_TASK BRIEF_:
Check each line of the entries below for the string "crystal"; copy every line where it appears.

_RECORDS_:
Simulation summary

ordered GeS0.5Se1.5, two-dimensional crystal | r2SCAN | calculated band gap Eg 0.2 eV
thiourea phase I (thiocarbamide), at 4 GPa | r²SCAN+D3(BJ)-ATM | calculated band gap Eg 3.4 eV
VCr7 in I4/mmm, at 6 GPa | optB88-vdW | calculated band gap Eg 0.0 eV
arsenic(II) sulfide in C2/c, at 3 GPa | B3PW91 | calculated band gap Eg 2.3 eV; vs measured: AsS (P21/c) at ambient pressure: band gap 2.4 eV (single crystal, photoconductivity threshold)
K2Zr2O5 in C2/m | PBEsol+U | calculated band gap Eg 3.8 eV
In2Ga3P4Sb in Cm | HSE06 | calculated band gap Eg 1.4 eV
PbAl2SnO6 in Amm2 | CAM-B3LYP | calculated band gap Eg 5.7 eV
Sr2RuCuZn6 in C2/m | r2SCAN | calculated band gap Eg 0.0 eV
In3As2Sb in Immm, +1% biaxial strain in the (001) plane | r2SCAN | calculated band gap Eg 0.0 eV
SbN9 in R-3, at 2 GPa | GW (G0W0@HSE06) | calculated band gap Eg 4.8 eV
Li2CaZrAs4 in P4mm, +0.75% biaxial strain in the (110) plane | LDA | calculated band gap Eg 0.0 eV
BaCuCrAs2 in I-4m2, spins parallel | TM | calculated band gap Eg 0.0 eV
Zr2SnB in R-3m | HSE06 | calculated band gap Eg 0.0 eV
ScGaAl2N4 in Cmmm, at 6 GPa | r²SCAN50 | calculated band gap Eg 6.6 eV
RbAlAsH in P63mc | r2SCAN | calculated band gap Eg 2.4 eV
Sn2BiSbTe5 in P1, P1 order with 67% unlike pairs | LAK | calculated band gap Eg 0.0 eV
NpCu4Al8 in I4/mmm | LDA | calculated band gap Eg 0.0 eV
La2CoIn8 in P4/mmm | HSE06 | calculated band gap Eg 0.0 eV
PtAu2AgIn2 in R3m | r²SCAN+rVV10 | calculated band gap Eg 0.0 eV
CdAlInS2Te2 in C2 | AM05 | calculated band gap Eg 1.1 eV
ordered Mg0.25Zn0.75S in P-43m | GW (G0W0@HSE06) | calculated band gap Eg 4.1 eV; vs measured: Mg0.25Zn0.75S (alloy, P63mc): band gap 3.95 eV (film, 300 K, optical transmission)
NbPt3S3Se5 in P3m1, +1.5% uniaxial strain along [0001] | r2SCAN | calculated band gap Eg 0.0 eV
Bi6S2Te7 in C2/m, -4.5% biaxial strain in the (100) plane, other dimensions held | HSE06+D3(BJ) | calculated band gap Eg 0.6 eV
GaPbBi2 in Fm-3m, on the lattice of GaSnBi2 | rMS-RPBEl | calculated band gap Eg 0.0 eV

_SOLUTION TO THIS TASK_:
ordered GeS0.5Se1.5, two-dimensional crystal | r2SCAN | calculated band gap Eg 0.2 eV
arsenic(II) sulfide in C2/c, at 3 GPa | B3PW91 | calculated band gap Eg 2.3 eV; vs measured: AsS (P21/c) at ambient pressure: band gap 2.4 eV (single crystal, photoconductivity threshold)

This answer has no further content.